Baffert fought the disqualification of Medina Spirit from the Kentucky Derby, and lost. He fought the 90-day suspension handed him by the Kentucky Horse Racing Commission, and lost. He fought the two-year exclusion from Churchill Downs properties, and lost.

With each revival of legal arguments by his attorneys, more and more people began saying “enough already.” Baffert isn't doing himself any favors with this prolonged fight, and he's not helping the game, either.

But it's not like Churchill Downs Inc. and its management team are sympathetic figures. Look at the way they've treated people in the Illinois Thoroughbred industry, pulling the rug out from under them with the sale or Arlington Park, or how they've bullied Daily Racing Form off their properties. It's not a company that gives you warm and fuzzy feelings.

From the outset, it was clear that Churchill Downs banned Baffert over fears that he was damaging the most profitable racing brand in their portfolio of racetracks and casinos: the Kentucky Derby. Churchill officials, hoping to protect that brand, moved too soon with their punishment, rather than waiting for the board of stewards to investigate and do their job. What they seem to have forgotten is that no one individual has done more to popularize the Derby over the last 25 years than Baffert.

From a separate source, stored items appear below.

LDA gives baddeleyite-type TiO₂ (No. 14) (at 16 GPa) an electron effective mass m* of 1.40 m_0. As measured, TiO2 (anatase, I41/amd) at ambient pressure has an electron mass of 1 m_e (single crystal).
PBEsol gives rhombohedral SnZrS₂ (No. 166) (at 1 GPa) a dilatation ΔV/V of -1.922 %.
SCAN predicts that tetragonal Mg₂Co₃Pd₃C₂ (No. 115) (remark: doubtful: a missing or small moment may come from starting with too little spin, or none) has a D(E) averaged from about 0.2 eV below to about 0.2 eV above EF of 0.542 states/eV per atom.
r²SCAN+SOC predicts that orthorhombic SrBiO₂I (No. 63) has a cell volume per atom of 23 Å³/atom. Experimentally, it has a volume of 22.80 Å³/atom (diffraction).
PBEsol gives hexagonal BaTiO₃ (No. 194) a theoretical lowest direct bandgap of 1.753 eV. Experimentally, BaTiO3 (tetragonal, P4mm) has a smallest direct gap of 3.05 eV (single crystal, 298 K, from k^2 extrapolation, optical absorption edge).
PET-OMat-S (machine-learned potential) predicts that orthorhombic Co₂FeAl (No. 65) has a cell volume per atom of 12 Å³/atom.
PBEsol gives trigonal PbSi₄C₅ (No. 156) (remark: doubtful: it includes the strain energy of another functional's geometry) an E_f of 0.2 eV atom⁻¹.
LDA gives arsenopyrite FeAsS (+1% biaxial strain in the (100) plane) a reciprocal of the direction-averaged inverse hole effective mass of 1.662 m_0.
SevenNet-0 (machine-learned potential) gives orthorhombic ordered Cd₀.₁Zn₀.₉ (No. 38) (+0.75% biaxial strain in the (001) plane) a cell volume per atom of 16 Å³/atom.
PBEsol+D3(BJ) gives tetragonal Bi₂MgSnO₆ (No. 123) (remark: doubtful: the gap is so narrow that the bands may be inverted) an electron effective mass m* of 0.17 m_0.
PBEsol gives marcasite-type RuP₂ (No. 58) an E_f of -0.7 eV atom⁻¹.
PW91 predicts that AgIn5S8 (F-43m) (-1% biaxial strain in the (001) plane) has a cell volume per atom of 24 Å³/atom.
LAK gives Nb3AsP2 (Cm) (+4.5% biaxial strain in the (001) plane, other dimensions held) a D(E) averaged from about 0.4 eV below to about 0.4 eV above EF of 0.256 states/eV per atom.
PBE+D3(BJ) predicts that Hf5S6Se4 (P3m1) (+2% biaxial strain in the (0001) plane, other dimensions held) has a ⟨dNN⟩ of 2.600 Å, a minimum first-shell coordination distance d_min of S of 2.553 Å and a distance from sulfur to the furthest atom in its first coordination sphere of 2.568 Å.
PBE predicts that hexagonal MnCoSn (No. 194) has a D(E) averaged from about 0.2 eV below to about 0.2 eV above EF of 0.766 states/eV per atom, a spin polarization P close to the Fermi level of -19.03 % and a maximum spin magnetic moment on a single atom of 2.946 Bohr magnetons.
r²SCAN predicts that orthorhombic Ca₄Mn₂O₇ (No. 64) has a maximum spin magnetic moment on a single atom of 3.520 Bohr magnetons.
PET-OMat-S (machine-learned potential) gives cubic ordered KTa₀.₅Nb₀.₅O₃ (No. 225) (-1.6% biaxial strain in the (001) plane) a cell volume per atom of 13 Å³/atom.
PET-OMat-S (machine-learned potential) gives orthorhombic ordered Co₂Hf₀.₅Zr₀.₅Si₂ (No. 65) (+3% biaxial strain in the (001) plane) a strain energy of 25.79 meV atom⁻¹ and a direction-averaged in-plane stress σip (positive for tension) of 9.793 GPa.
PW91 predicts that rhombohedral ordered Sn₀.₅Ge₀.₅Se₀.₅Te₀.₅ (No. 160) (remark: doubtful: it includes the strain energy of another functional's geometry) has an E_f of -0.3 eV atom⁻¹.
r²SCAN gives Mg2Si (Fm-3m) (remark: without LO-TO splitting) a highest-frequency Γ mode without LO–TO splitting of 286 cm^-1. In the lab, it shows a highest zone-centre phonon of 266.9 cm⁻¹ (300 K, infrared-active TO mode).
PBE gives Li4CoF7 (F-43m) (+1.5% biaxial strain in the (001) plane) (remark: doubtful) a net magnetic moment μ of 0.3 μ_B/atom.
r²SCAN predicts that tetragonal KLaTi₂O₆ (No. 123) has a theoretical lowest direct bandgap of 2.557 eV.
PBE+D3(BJ) predicts that FeTaP2Cl2 (P-6m2) has an E_f of -0.4 eV atom⁻¹.
HSE06@PBE gives Ge2Bi2Te5 (Cm) (+1.5% uniaxial strain along [100]) a theoretical band gap Eg of 0.5 eV.
LDA predicts that an isolated sheet of TiSnSe₄ (-1.5% biaxial strain in its plane) (remark: without LO-TO splitting) has a highest-frequency Γ mode without LO–TO splitting of 282 cm^-1.
PBE gives rhombohedral ordered NiGe₀.₂₅Si₀.₇₅ (No. 146) a cell volume per atom of 12 Å³/atom.
PBE predicts that tetragonal PbSrZr₂O₆ (No. 123) (at 6 GPa) has a cell parameter a of 4.128 Å, a lattice constant c of 8.261 Å, a D_calc of 6.762 g cm⁻³, a ⟨dNN⟩ of 2.230 Å, a minimum first-shell coordination distance d_min of Zr of 2.057 Å and a distance from zirconium to the furthest atom in its first coordination sphere of 2.074 Å.
PBE gives hexagonal HfMn₆Sn₄Ge₂ (No. 191) a D_calc of 8.956 g cm⁻³, a ⟨dNN⟩ of 2.624 Å, a cell parameter a of 5.282 Å, a lattice constant c of 8.657 Å and a Hf-site bond length averaged over the 20 nearest neighbours of 3.190 Å.
PBEsol gives bcc W a D(E) averaged from about 0.2 eV below to about 0.2 eV above EF of 0.460 states/eV per atom, a mean Fermi velocity ⟨vF⟩ of 8.081 10⁵ m/s, a Voigt–Reuss–Hill shear modulus of 158.6 GPa, an isotropic Young's modulus in the Voigt–Reuss–Hill (VRH) scheme of 409.6 GPa, an elastic constant C11 of 552.1 GPa and an elastic constant C12 of 214.1 GPa. Experiment gives it a shear modulus of 160 GPa (298 K, annealed), a Young's modulus of 415 GPa (bcc), a C11 of 515 GPa (bcc, 298 K) and a C12 of 204.5 GPa (single crystal, 300 K, adiabatic).
PBE gives tetragonal Li₃In (No. 139) a cell volume per atom of 19 Å³/atom.
PET-OMat-S (machine-learned potential) predicts that rhombohedral ordered Mg₀.₅Zn₀.₅Ga₀.₅Al₁.₅O₄ (No. 160) (-0.8% biaxial strain in the (0001) plane) has a strain energy of 1.619 meV atom⁻¹ and a direction-averaged in-plane stress σip (positive for tension) of -3.240 GPa.
r²SCAN predicts that B2 ZnAu (Pm-3m) has a cell volume per atom of 16 Å³/atom. Experiment gives it a volume of 15.48 Å³/atom (diffraction).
Computed values

With LAK on r2SCAN geometries, we obtain for an O atom (bonded to 1 In and 2 Ga; 3.66 Å from the defect) at an O vacancy (charge 0; the missing O was bonded to 1 In, 1 Ga and 1 Zn; nearest metals Ga at 1.8 Å, In at 2.1 Å, Zn at 2.4 Å, Ga at 2.8 Å and Ga at 3.2 Å) in amorphous InGaZnO$_{4}$ (remark: such values missed their lab check; a learned potential made the glass; it may ionize in a larger cell) a nuclear quadrupole coupling constant C_Q of ¹⁷O of 3.95 MHz.
With PBE0-D3(BJ) on r2SCAN+rVV10 geometries, we obtain for the reaction Si-N + HF → Si-F + H-N of one molecule with one Si-N bond in a-SiN:H ([H] = 20 at.%, cell composition Si$_{44}$N$_{62}$H$_{26}$) (lowest among the bonds of this kind examined) (remark: the same calculation in r2SCAN+rVV10 missed its lab check on reaction energies; the glass is a bond-switching model) a reaction energy ΔE referenced to the isolated molecule and the bare glass, negative if favorable of -1.96 eV.
Calculations on the reaction Ru(C6H6)(chd)* → Ru(chd)* + C6H6* on Ru(0001) precovered with 7.5 O per nm² (1.59 nm² cell, chd: 1,3-cyclohexadiene) with harmonic transition-state theory on r2SCAN+rVV10//rev-vdW-DF2 (remark: the same calculation in rev-vdW-DF2 missed its lab check on clean surfaces' barriers; any barrier to entering the layer is left out; DFT didn't follow the whole path; the saddle is mainly another motion than the bond's breaking; may be too fast, as any rise to the separated fragments isn't counted) yield a base-10 logarithm of the reaction probability per incident gas molecule at 300 °C, if not blocked by the layer of -0.7.
With harmonic transition-state theory on optB88-vdW//rev-vdW-DF2, we obtain for the surface reaction CoH(PF$_{3}$)$_{4}$_ads + H_ads → Co(PF$_{3}$)$_{4}$_ads + H$_{2}$_ads on Si-terminated CoSi$_{2}$(111) (remark: the same calculation in rev-vdW-DF2 missed its lab check on barriers; the surface itself rearranges; probably too high; only an estimate, as no saddle converged) a log10 of the backward rate constant in site⁻¹ s⁻¹ at 300 °C and unit coverages of 7.1.
With HSE06, we obtain for a Sc interstitial defect in diamond cubic silicon (charge +2, spin 1/2, about C3v symmetry, nucleus: Si with 4 Si at 2.33 to 2.35 Å, 4.82 Å from the atom with the most spin) (remark: the isotropic part lacks core polarization) a ²⁹Si Fermi contact term of -19.1 MHz and a b(²⁹Si) (A∥ = a + 2b) of 0.05 MHz.
Calculations on interstitial O in amorphous In-Zn oxide (In:Zn = 2:1) (at a site where it rests at charge 0 as a peroxide ion, with O bonded to Zn at 2.03 Å, In at 2.18 Å, Zn at 2.44 Å, and O bonded to Zn at 2.09 Å, In at 2.28 Å, In at 2.56 Å) with DD-PBE0 (remark: a learned potential made the glass; not checked against measurements, and a related check on crystals missed; a single hole may be bound too weakly; one site in one model) yield an effective Hubbard correlation energy U of the defect of -0.87 eV.
With RPBE, we obtain for intermetallic Pt$_{7}$Cu (Fm$\bar{3}$m) (remark: not checked against measurements) a total Fermi surface area, summed over both spins of 59.8 Å⁻², a v$_{F}$ (Fermi-surface average) of 5.02 ×10⁵ m/s and a g(E$_{F}$), electronic density of states per atom at the Fermi level of 1.40 states/(eV atom).
Calculations on the gas-phase dissociative electron attachment e⁻ + 4-CF3C6H4NH2 → C6H6N⁻ (SMILES Nc1cc[c]cc1) + CF3 (parent molecule: 4-(trifluoromethyl)aniline) with B2GP-PLYP-D3(BJ)//ωB97X-D3(BJ) (remark: not checked against measurements) yield an E$_{th}$ (thermochemical, 0 K) of 3.84 eV.
With one-shot HSE06 on r2SCAN+rVV10 orbitals and geometries, we obtain for an isolated slab with 5 metal-atom layers built from bulk non-polar Pbcn HfO$_{2}$ in the (011) orientation (clean slab, indexed to a 4.9 × 5.7 × 5.2 Å bulk cell) (remark: not checked against measurements; it may have no barrier to the lower form; only metastable; the k-mesh can miss a band edge) an E$_{ea}$ relative to the bulk conduction-band edge (mean of both sides) of 1.02 eV.
Calculations on an O atom (bonded to C and Al, and to 2 Mo of the surface) of intact adsorbed AlMe2(OiPr) on Mo(110), with half a layer of O in threefold hollows (2×1) (coverage 0.89 per nm²) with PBEsol ΔSCF on r2SCAN+rVV10 geometries (remark: not checked against measurements; at best metastable, as a reacted form is lower) yield a core-level O 1s binding-energy shift (relative to O bonded to C and Al in gaseous AlMe2(OiPr), after adding the adsorbate-free surface's work function) of 0.08 eV.
Calculations on a missing Al atom in intermetallic Ni$_{5}$Al$_{3}$ (Cmmm) (axes labelled so that a is shorter than b) with RPBE + transition-state theory with r2SCAN vibrations (remark: the same calculation in r2SCAN missed its lab check on diffusion in compounds) yield a lg D of the migrating defect in the [001] direction (c axis), D in cm² s⁻¹, 300 °C of -12.4.
With B2GP-PLYP-D3(BJ)//ωB97X-D3(BJ), we obtain for dissociative electron ionisation of an isolated CH$_{3}$I molecule into CH$_{2}$I⁺, atomic hydrogen and 2 outgoing electrons (remark: this method's mean absolute error is over its lab check's limit) an E$_{th}$ (thermochemical, 0 K) of 12.51 eV.
With r2SCAN, we obtain for H-doped ZnO (P63mc, 2.08% of O sites substituted, 8.8×10²⁰ cm⁻³) (ordered neutral dopants, r2SCAN lattice parameters of the pristine host, site symmetry 3m) (remark: not checked against measurements; another form is close in energy, and other methods may prefer it) a dopant lattice expansion coefficient β = (Δa/a)/N of 0.69 Å³ and a theoretical band gap change due to dopant-induced lattice strain alone of -0.004 eV.
With ωB97M-V/C-PCM//B3LYP-D4, we obtain for Si-O bond breaking by aqueous H$_{3}$PO$_{4}$ etchant in a SiF$_{3}$-OB(OH)$_{2}$ cluster model of BSG (borosilicate glass) (3 extra explicit H2O, [etchant] = 1 M, associative pathway) (remark: this method missed its lab check) a ΔG of the reactant complex vs. separated reactants (25 °C) of 25.2 kJ mol⁻¹, a ΔG(INT1, adduct) at 25 °C relative to separated reactants of 15.2 kJ mol⁻¹, a Gibbs energy change from the separated reactants to transition state 2 (formation of the Si–O bond accompanied by hydrogen transfer) at 25 °C of 28.9 kJ mol⁻¹, a ΔG(IM2) relative to isolated reactants (adduct, T = 25 °C) of 5.9 kJ mol⁻¹, a relative Gibbs energy of intermediate 3 (adduct, 25 °C, separated reactants = 0) of 17.8 kJ mol⁻¹ and a free energy ΔG of the fourth reaction intermediate referenced to infinitely separated reactants (adduct, 25 °C) of 32.0 kJ mol⁻¹.
With HSE06 on r2SCAN+rVV10 geometries, we obtain for HfO$_{2}$ in the tetragonal P42/nmc phase with 6.25% silicon substitution on the cation sublattice (in-plane cell vectors of the polar phase's (001) plane scaled by -2% biaxial strain, own orientation of lowest energy, one special quasi-random Hf$_{30}$Si$_{2}$O$_{64}$ cell) (remark: not checked against measurements; the tetragonal cell is distorted, and is tetragonal only on average) a theoretical bandgap energy (counting any defect levels) of 6.1 eV.
With rev-vdW-DF2 with HSE06 band edges, we obtain for Na substituting for Zr in ordered Hf$_{0.5}$Zr$_{0.5}$O$_{2}$ (Cmmm) (using elemental reference phases for the atomic chemical potentials) (remark: not checked against measurements) a formation energy with the Fermi level at midgap of 6.72 eV and a ground-state defect charge for E$_{F}$ − E$_{V}$ = E$_{g}$/2 of -3 e.
Calculations on wurtzite-structure GaN with 33.3% of its cation sites occupied by Sc ((0001) film, ε$_{xx}$ = ε$_{yy}$ = 0%, single SQS cell (Ga$_{32}$Sc$_{16}$N$_{48}$)) with HSE06 on r2SCAN+rVV10 geometries (remark: this method missed its lab check) yield a theoretical bandgap energy (counting any defect levels) of 3.7 eV.
Calculations on an O atom (bonded to H and C) of gaseous propionic acid (EtCOOH) (isolated molecule) with PBEsol ΔSCF on r2SCAN+rVV10 geometries yield an O 1s ionization potential (IP, relative to vacuum, aligned to one experimental line) of 540.01 eV and an O 1s BE shift from O with 2 bonded H neighbors in H$_{2}$O vapor of 0.11 eV.
With PBEsol ΔSCF on r2SCAN geometries, we obtain for an O atom (bonded to 1 Ti at 1.96 Å and 2 Hf at 2.14 to 2.17 Å; 2.8 Å from the defect's centre; 1.9 Å into the monoclinic HfO2(010) from the electrode's outer plane) at an N vacancy (in the electrode's outer plane) in a stack of (010)-oriented monoclinic HfO$_{2}$ between two (001)-oriented TiN electrodes with O added at an areal density of 7.5 nm⁻² (remark: atoms' shifts narrowly missed their lab check; one small model of the interface; includes a wider rearrangement of the stack; atoms move off their sites) an E$_{B}$(O 1s, with defect) − E$_{B}$(O 1s, same atom without defect) of 0.58 eV, a contribution of initial-state effects to the oxygen 1s XPS shift compared with the same atom without the defect of 0.61 eV and a ΔE$_{B}$^final(O 1s), screening term only, vs. the same atom without the defect of -0.03 eV.
Calculations on C substituting for one Sc atom in the outermost atomic layer of Sc-terminated ScSi(010) (axes c < a < b, C relaxes off the site) with r2SCAN+rVV10 on rescaled rev-vdW-DF2 geometries (remark: the same calculation in rev-vdW-DF2 missed its lab check on pure metals; reference state: run without spin, though it may be magnetic; reference state: metastable, as the impurity lies lower away from the site) yield an impurity segregation energy, E(this site) − E(same site type 4.8 Å deep) of -1.45 eV.
With PBEsol, we obtain for interstitial O at the Σ5 (310)[001] symmetric tilt grain boundary in θ-CuAl2 (Γ = 1/0.91 atoms/nm²) (remark: not checked against measurements) a solute-induced change in the work of separation per solute atom in the Rice-Wang model, solute staying where cleavage leaves it (negative = embrittling) of -0.05 eV.
With RPBE, we obtain for a single Mo adatom at a close-packed step of Ir(100) a total-energy difference, adatom at the base of the step minus adatom on the terrace of -0.191 eV.
With LAK on r2SCAN geometries, we obtain for a Zn atom (bonded to 4 O; 3.26 Å from the defect) at interstitial H (charge -1; as a hydroxyl; nearest metals Zn at 2.4 Å, In at 2.7 Å, In at 2.8 Å, Ga at 2.9 Å and In at 3.1 Å) in amorphous In-Ga-Zn-O (In:Ga:Zn = 2:2:1) (remark: such values missed their lab check; a learned potential made the glass; metals trap two of the electrons, and in HSE06 such forms are almost never as stable as charge +1; the sign means little, as η is near 1) a ⁶⁷Zn quadrupole coupling constant (C_Q) of 16.1 MHz.
With RPBE, we obtain for 5-atom Cu cluster on the W(110) surface (best structure from the search, no reaction with the substrate) (remark: the same calculation in r2SCAN+rVV10 missed its lab check) a cluster binding energy per atom vs. separated adatoms on the surface (positive = bound) of 0.14 eV, an energy to remove one atom from the cluster as an isolated adatom of 0.20 eV, an excess energy per atom relative to the bulk metal of -0.17 eV, a per-atom atomisation energy of the adsorbed cluster into gas-phase atoms, leaving the clean slab of 3.21 eV and a dissociation energy into adsorbed 3-atom and 2-atom clusters of 0.27 eV.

DFT results

Compound, Space group, System, Method, Remark, Result, experimental value
tetragonal Hf3 O8 Zr1, P4̄m2, -, DFT-r2SCAN, doubtful, mh* (harmonic average over directions) 1.252 m_0, -
TiSiN2O, Cm, -, DFT-PBEsol, -, density 3.046 g/cm3; ⟨dNN⟩ 1.727 angstrom; lattice parameter along the a axis 5.321 angstrom; cell parameter along the b axis 9.594 angstrom; unit-cell edge length c 5.200 angstrom; β angle of the conventional unit cell 99.81 deg, -
alpha-Sr₃P₂O₈, -, -, MACE-MPA-0 (machine-learned potential), -, volume 13.3 Å3/atom, volume = 12.76 Å³/atom (diffraction)
cubic Cs1 F6 K1 Si1, F4̄3m, -0.75% uniaxial deformation along [110], PET-OMAD-S (machine-learned potential), -, strain energy 0.048 meV atom⁻¹; tension-positive uniaxial stress -0.119 GPa, -
tetragonal F8 Mn3 Zn1, P4̄2m, -, PET-OMat-S (machine-learned potential), -, lowest optical-branch frequency at the BZ center (negative for an imaginary mode) 33.41 cm^-1, -
TiNbN2, Pmm2, -, MACE-MPA-0 (machine-learned potential), -, ΔHf -1.26 eV/atom, -
monoclinic Ca1 Mn4 Si4 Zr1, C2/m, -, DFT-PBEsol, -, mean distance between the zirconium site and the 16 closest atoms 3.040 angstrom, -
hexagonal Cd1 Mg1 Na2, P6₃/mmc, +4.5% uniaxial deformation along [11̄00], MACE-MPA-0 (machine-learned potential), -, strain energy 3.971 meV atom⁻¹; tension-positive uniaxial stress 0.907 GPa, -
tetragonal Al2 Co1 Rh1, P4/mmm, -, DFT-PBE, -, ΔHf -0.81 eV/atom, -
tetragonal Ga2 Ge1 Mg1 N4, I4̄, "+1.5% equibiaxial strain in (001), other strain components zero", PET-OMat-S (machine-learned potential), without LO-TO splitting, highest-frequency Γ mode without LO–TO splitting 638 cm^-1, -
rutile-type VF₂, -, biaxially strained by +0.5% in the (001) plane, DFT-PBE, -, out-of-plane strain normal to (001) -0.420 %, -
orthorhombic Ge2 Ti1 Zr1, Pmn2₁, -, DFT-r2SCAN, doubtful: it includes the strain energy of another functional's geometry, ΔHf -0.74 eV/atom, -
trigonal Ag2 Mn1 O4 Si1, P3̄m1, -, PBE+D3(BJ), -, ΔHf -1.43 eV/atom, -
Hg4SnSe4Te, R3m, -, PET-OMat-S (machine-learned potential), -, lowest optical-branch frequency at the BZ center (negative for an imaginary mode) -61.44 cm^-1, -
orthorhombic Ba1 O6 Sr1 Zr2, Amm2, +1% uniaxial deformation along [001], DFT (LDA), -, mh* (harmonic average over directions) 1.314 m_0, -
tetragonal B2 N1 Sb1, P4̄m2, -, PET-OMAD-S (machine-learned potential), without LO-TO splitting, highest-frequency Γ mode without LO–TO splitting 864 cm^-1, -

With just over 10 weeks until the May 6 Kentucky Derby, Baffert has an embarrassment of riches in the 3-year-old ranks, including Arabian Knight, the No. 1 horse on many Top 10 Derby prospect lists. The best of those horses are in the process of being transferred to former Baffert assistant Tim Yakteen, who saddled a pair of former Baffert runners in last year's Derby.

If one or more horses from Baffert's barn earn qualifying points and run in this year's Kentucky Derby while under Yakteen's care, they can be immediately switched back to Baffert's barn for the Preakness and Belmont Stakes. If Churchill Downs is thinking “out of sight, out of mind,” when it comes to Baffert and the Derby, they are sadly mistaken. Baffert will be the story on the first Saturday in May, whether he's physically at Churchill Downs or not. It's going to be messy and won't do the Derby brand or the sport any good.

Much of this could have been avoided if both Baffert and Churchill Downs had gathered all the fact and allowed cooler heads to prevail, rather than engaging in a scorched earth war of words through the media and legal system. No one is coming out of this looking good.

That's my view from the eighth pole.